Saturday, February 12, 2011

Re: Eve's First Response

Recently, Bob Gonzales, dean of Reformed Baptist Seminary, wrote an article titled "Did Eve's First Response to the Serpent Betray a Sinful Attitude?" I encourage anyone reading this post to read Dean Gonzales' article, which is found HERE.

In a recent post on sola Scriptura, I wrote the following on Eve's first response to the Serpent:
We see the project of adding to God's commands initiated during the first temptation. Whereas God had said, "But of the tree of the knowledge of good and evil, thou shalt not eat of it:" (Gen 2:17a), in relating God's command to the serpent, under pressure, Eve added to God's command and said, "Ye shall not eat of it, neither shall ye touch it" (Gen 3:3b, emphasis added). By adding to God's words, the sufficiency of what God had said was called into question. The addition of "neither shall ye touch it" seemed to be a good idea (it is certainly hard to eat fruit off of a tree if you never touch the fruit), but such a prohibition added an extra burden to the conscience, and thus the woman had been placed in a position to do exactly what the tempter desired: namely, to question the goodness of God.
Now, obviously, my take on the text differs somewhat from what Dean Gonzales has written. Whereas Gonzales believes Eve's response to be (it seems) entirely appropriate, I would argue that the way Eve represented what God had said was inaccurate and that this inaccurate representation left Eve vulnerable to the Serpent's continuing temptation.

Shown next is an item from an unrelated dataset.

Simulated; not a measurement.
{"step": "Al(CH3)2ClI* → Al(CH3)2Cl* + I*", "face": "Al₃Ta(110)", "about": "Part of a network of reactions for the thermal atomic layer deposition of Al3Ta on itself. The slab was cut from the crystal at rev-vdW-DF2's lattice (a = 3.846, c = 8.550 Å), and is 8.1 Å thick, with its lowest 57% of atoms held and Al outermost. In rev-vdW-DF2 it had the lowest surface energy of 23 endings of 9 low-index faces that aren't polar, each in its smallest cell, at chemical potentials midway between those of the film's equilibria with its two neighbouring solids. In rev-vdW-DF2's tests of this slab with Cl, CO and an adatom, a finer k-mesh than the energies' moved an energy of adsorption by up to 0.01 eV (0.7%), a wider cell (where the site was the same) by 0.01 eV (0.6%), and more held layers by 0.04 eV (2.3%), where the percentages are of those energies' mean size.", "method": "Plane-wave PAW DFT in our DFT code. rev-vdW-DF2 made the structures and vibrations, from starts that learned potentials proposed, and r²SCAN+rVV10, optB88-vdW and RPBE are single points on those structures. optB88-vdW is close kin to rev-vdW-DF2, so their agreement shows little, and RPBE has no dispersion, so it binds large fragments too weakly. A star marks what is adsorbed. Each fragment is alone in its cell on a clean face, where a film that grows is crowded and rough. Energies are electronic, with no zero-point energy unless they say so. The slab is Al66Ta18, with its lowest 48 atoms held, in a cell of 1.40 nm² by 27.5 Å, with a dipole correction. Its k-mesh is 2×2 shifted for structures and 3×3 for energies, which are extrapolated from a Gaussian smearing of 0.2 eV. Each energy had a search for lower electronic states. rev-vdW-DF2's also tested for a magnet, and the other methods have spin only where it found one. Reactants and products are each at their lowest found, and apart, from runs that aren't among those timed here. For a metal complex that any cycle doses, a whole silane, H2, O2, O3 and N2O, that is only among the forms in which it lands from the gas. Atoms count as bonded within 1.22 times the sum of their covalent radii plus 0.1 Å, and hollows of different stacking aren't told apart.", "search": "The learned potential PET-MAD began 18 scans and 40 guesses with the bonds half made, and refined the lowest, which it also tried at 24 other places. Another learned potential climbed from 32 copies of the lowest tops. DFT tried 2 of the lowest paths, and a lower one may exist. Moves between sites and conformers are taken to be faster than the step. One calculator jumped between all these structures, which is the likely cause of any warning on its trajectory's energy.", "known_errors": ["Against 15 barriers of small molecules on Ru, Rh, Ir and NiAl, derived from measurements (three are those of functionals that match molecular beams, one of them RPBE), the mean absolute error was 0.41 eV (46% of the mean size) in rev-vdW-DF2, 0.50 (55%) in r²SCAN+rVV10, 0.35 (39%) in optB88-vdW and 0.16 (18%) in RPBE. On average rev-vdW-DF2 put the 7 from the gas 0.56 eV (77%) too low, the 5 splittings on the surface 0.29 eV (31%) too low and the 3 recombinations 0.28 eV (22%) too high. In rev-vdW-DF2, 29 differences between them of over 0.2 eV (0.87 on average) were 58% off, and 86% had the right sign. So rev-vdW-DF2 missed our pass mark (0.2 eV and 25%, with differences under 50% off and 85% right in sign). RPBE met it. Trends between faces are barely tested. No measured case had a halogen, a precursor or a large ligand, or was on Mo or a silicide.", "In all 26 whole reactions that were checked against tabulated enthalpies (of metal halides, carbonyls and RuO₄), all four methods put the way from the gaseous precursor to the film too far uphill, by a mean 1.6 to 1.9 eV a molecule (47% to 57% of the mean size). Their spread doesn't show this error, and how it's shared among the steps is unknown.", "A random 162 steps were searched again on PET-MAD alone, about three times as hard and from another seed. In rev-vdW-DF2 its top was over 0.1 eV lower (about 14% of a typical barrier) in 24, and that much higher in 11. Only 10 of the lower ones were converged saddles that lead to the products, and those were at most 0.5 eV lower.", "As a test of the program alone, VASP made r²SCAN+rVV10 single points on the same structures for 83 steps of smaller fragments without spin. Its barriers differed from our DFT code's by a mean 0.003 eV (0.5% of their mean size), and by at most 0.01."], "outcome": "On the lowest proposed path DFT couldn't converge this step's saddle, so the barrier is only an estimate, which may be too high or too low. The top is no stationary point: DFT relaxed it with its reacting coordinates held where PET-MAD's path was highest. On clean faces, in 52 hard steps whose saddle did converge, such tops missed it by a mean 0.08 eV (9% of their mean barrier) in rev-vdW-DF2, from 0.6 eV too low to 0.2 too high. Those with no saddle may do worse.", "top_above_the_reactants_eV": {"rev-vdW-DF2": 0.03, "r²SCAN+rVV10": 0.02, "optB88-vdW": 0.12, "RPBE": 0.39, "range": "0.37 eV, 264% of their mean size (0.10 eV without RPBE)"}, "reaction_energy_eV": {"rev-vdW-DF2": -0.37, "r²SCAN+rVV10": -0.49, "optB88-vdW": -0.24, "RPBE": -0.16, "range": "0.33 eV, 105% of their mean size (0.25 eV without RPBE)", "signs": "agree"}, "rates": {"about": "By transition-state theory, at kT/h over the highest in free energy of the top and the two sides, with no tunnelling, diffusion or count of equivalent paths. Where two fragments meet, a constant is per site, and is to be multiplied by both coverages. The adsorbate's atoms vibrate harmonically on a rigid slab, with imaginary modes and those under 50 cm⁻¹ raised to that, which understates the entropy of what is loosely bound.", "°C": [200, 300, 400], "forward": {"rev-vdW-DF2_zero_point_change_to_the_top_eV": -0.01, "rev-vdW-DF2_prefactor_over_the_top_at_300_°C_per_s": "2.2e+11", "log10_rate_constant_per_s": {"rev-vdW-DF2": [11.2, 11.2, 11.2], "r²SCAN+rVV10": [11.2, 11.2, 11.2], "optB88-vdW": [10.2, 10.4, 10.5], "RPBE": [7.3, 8.0, 8.5], "range": [3.9, 3.2, 2.7], "range_without_RPBE": [1.0, 0.8, 0.7]}}, "backward": {"rev-vdW-DF2_zero_point_change_to_the_top_eV": 0.01, "rev-vdW-DF2_prefactor_over_the_top_at_300_°C_per_s": "1.2e+12", "log10_rate_constant_per_s": {"rev-vdW-DF2": [7.8, 8.5, 9.0], "r²SCAN+rVV10": [6.6, 7.5, 8.2], "optB88-vdW": [8.3, 8.9, 9.4], "RPBE": [6.2, 7.2, 7.9], "range": [2.1, 1.7, 1.5], "range_without_RPBE": [1.7, 1.4, 1.2]}}}, "in_rev-vdW-DF2": {"apart": {"Al(CH3)2ClI*": "Cl to 1 Al; I to 1 Al", "Al(CH3)2Cl*": "Al to 3 Al and 1 Ta; C to 1 Al; Cl to 1 Al", "I*": "I to 2 Al"}, "along_the_path": {"before": {"eV_against_the_top_on_the_structures_mesh": 0.0, "parting_Al1–I11_Å": 3.17, "bonded": "Al to 4 Al and 1 Ta; Cl to 2 Al; I to 2 Al"}, "top": {"eV_against_the_top_on_the_structures_mesh": 0.0, "parting_Al1–I11_Å": 3.54, "bonded": "Al to 3 Al and 1 Ta; Cl to 1 Al; I to 1 Al"}, "after": {"eV_against_the_top_on_the_structures_mesh": -0.15, "parting_Al1–I11_Å": 3.97, "bonded": "Al to 3 Al and 1 Ta; C to 1 Al; Cl to 1 Al; I to 2 Al"}}, "at_the_top": {"bonds_to_the_slab_Å": {"Al1–Al(s)": [2.98, 3.12, 3.15], "Al1–Ta(s)": [3.0], "Cl10–Al(s)": [2.27], "I11–Al(s)": [2.66]}, "own_bonds_Å": {"Al1–C2": 1.99, "Al1–C6": 2.0, "Al1–Cl10": 2.6}, "bader_charge_e": -1.26, "bader_charges_e": {"Al1": 1.78, "C2": -0.7, "C6": -0.71, "Cl10": -0.86, "I11": -0.68}, "work_function_eV": {"clean": 4.01, "with_it": 4.7}, "d_band_centre_of_the_bonded_atoms_when_clean_eV": 0.47, "largest_move_of_a_slab_atom_Å": 0.2, "wavenumbers_cm-1": "15 32 44 88 102 108 117 130 141 151 169 202 209 234 257 519 577 628 638 669 679 1170 1176 1372 1383 1392 1395 2898 2899 2966 2967 2982 2995", "structure_Å": "Al1 0.00 0.00 1.80; C2 1.69 -0.40 2.78; H3 1.96 -1.47 2.73; H4 1.54 -0.15 3.84; H5 2.56 0.19 2.42; C6 -1.60 0.79 2.71; H7 -1.76 1.88 2.63; H8 -1.45 0.59 3.79; H9 -2.52 0.28 2.40; Cl10 -0.95 -2.35 2.36; I11 1.15 3.24 2.64; Ta(s) 0.14 0.10 -1.19; Al(s) 1.54 -2.02 -0.05; Al(s) -1.23 2.23 0.00; Al(s) -1.25 -2.12 0.12; Al(s) 1.54 2.32 0.17"}}, "doubts": [], "run_times": ["a search for a fragment's poses with the learned potential PET-MAD (95 atoms): 781 s on 16 vCPUs (AMD EPYC).", "a search for a step's saddles with the learned potential PET-MAD (95 atoms): 2,017 s on 16 vCPUs (Intel Xeon).", "rev-vdW-DF2 search for a saddle and its ends in our DFT code, with the learned potential PET-MAD choosing the steps, 2 runs (95 atoms): 171 to 4,695 s each on 16 vCPUs (Intel Xeon).", "rev-vdW-DF2 relaxation of a slab in our DFT code (84 atoms): 35 s on 16 vCPUs (AMD EPYC).", "rev-vdW-DF2 single point on a slab in our DFT code, with a search for lower electronic states, 3 runs (84 to 95 atoms): 17 to 349 s each on 16 vCPUs (AMD EPYC, Intel Xeon).", "r²SCAN+rVV10 single point on a slab in our DFT code, with a search for lower electronic states, 2 runs (84 to 95 atoms): 101 to 155 s each on 16 vCPUs (AMD EPYC).", "optB88-vdW single point on a slab in our DFT code, with a search for lower electronic states, 2 runs (84 to 95 atoms): 38 to 61 s each on 16 vCPUs (AMD EPYC).", "RPBE single point on a slab in our DFT code, with a search for lower electronic states, 2 runs (84 to 95 atoms): 43 to 208 s each on 16 vCPUs (AMD EPYC, Intel Xeon).", "searches for saddles and their ends with a learned potential, and not DFT (95 atoms): 18 s on one shared H100.", "rev-vdW-DF2 force constants of an adsorbate by finite differences in our DFT code, 2 runs (95 atoms): 604 to 1,036 s each on 16 vCPUs (AMD EPYC)."]}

I agree with Dean Gonzales that Eve's response did not betray a sinful attitude. I think that Gonzales makes a good point in saying, "Eve does not experience shame and guilt until after eating the fruit (3:7)." So to speak of Eve's response as if it arose from a sinful heart is inaccurate; I do believe that some preachers have go too far in the inferences that they draw from this text concerning the reasons for Eve's statements.

On the other hand, Paul clearly writes, "the woman being deceived fell into transgression" (1 Tim 2:14b). So the woman was deceived before she fell into transgression. I believe that the way Eve spoke to the Serpent did not come from a sinful attitude, but it does seem to come from confusion, which was brought about by the Deceiver.